On Wednesday, ahead of the US Fed rate hike, the Reserve Bank of India (RBI) unanimously voted to increase the repo rate by 40 basis points to 4.40 per cent, as it continues with the accommodative policy stance to mitigate India’s inflation trajectory. The repo rate now stands at 4.40 per cent. This surprise hike has left the market bleeding with Sensex nosediving below the 56,000 mark and Nifty closing below 16,700.
The Monetary Policy Committee, however, has decided to focus on withdrawal of accommodation while remaining accommodative. The objective is to keep the inflation within target while supporting growth. Since May 2020, the RBI had not changed the repo rate. The last repo rate hike was recorded in August 2018.
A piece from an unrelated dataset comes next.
Calculated properties

According to LDA, YPt4In (space group F-43m) (compare: mixture) has a volume in the local-density approximation of 17.49 Å3/atom and a formation energy in the local density approximation of -0.817 eV per atom. At the LDA level, tetragonal zirconium oxysulfide (space group #129) (compare: structure) shows a volume in the local-density approximation of 13.15 Å3/atom and a formation energy in the local density approximation of -2.811 eV per atom. When ZrOS (P213) is measured, the volume is 15.40 Å³/atom (diffraction). According to LDA, tetragonal AlPO4 (aluminum phosphate) (space group #87) (compare: structure) has a volume in the local-density approximation of 12.61 Å3/atom and a formation energy in the local density approximation of -2.685 eV per atom. In experiments on AlPO4 (P3121), the volume is 12.86 Å³/atom (diffraction). In experiments on AlPO4 (P3221), the formation enthalpy is -1734 kJ/mol (298.15 K, HF solution calorimetry of Juza et al.). According to LDA, tetragonal Au2CoFe (space group #123) (compare: mixture) has a volume in the local-density approximation of 13.70 Å3/atom, a formation energy in the local density approximation of 0.275 eV per atom and a largest magnetic moment on any atom from DFT-LDA of 2.86 Bohr magnetons.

Calculated properties

According to DLPNO-CCSD(T)/CBS//B3LYP-D4 plus ωB97M-V/SMD solvation, the aqueous SiF$_{3}$-CH$_{2}$SiH$_{3}$ + H$_{3}$O⁺ acid hydrolysis reaction (Si–C cleavage, cluster model of SiC or SiCO) (3 further explicit waters, etchant at 1 mol/L, associative path) (remark: this method missed its lab check; in ωB97M-V/SMD it lies below a neighboring minimum, so is no barrier from that side; the vibrations don't confirm a saddle; probably too high, as the hydronium must stay beside the bond) has a Gibbs free energy change at 25 °C from the separated reactants to transition state 1 (Si-O bond-forming step) of 65.8 kJ mol⁻¹.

According to RBI’s announcements, the hike has been implemented with immediate effect. Additionally, the Cash Reserve Ratio (CRR) has also been hiked by 50 bps that will further increase pressure on interest rates. The borrowers are advised to prepare for an increased EMI burden and FD investors can hope for better returns on new FDs. The hike could also lead to a start of an interest rate hike cycle.
Whenever the interest rate cycle makes a U-turn from bottom, it typically increases the short to medium term interest rates. Subsequently, a longer time is taken as far as the long-term interest rate is concerned. Thus, the bank FD depositors are advised to lock deposits for a longer term at a prevalent lower rate and wait till the deposit rates rises again, and if someone is planning to book an FD now, it is better to choose a shorter tenure so that they are not locked on lower rate for a long time.
Consequently, the hike in the repo rate would also show its impact on loan borrowers as the repo rate will soon begin translating into higher lending rates for both new as well as existing borrowers. If someone is planning to take a loan, it is better to take it as soon as possible as the hiked repo rate would lead to an eventual hike in loan interest rates as well.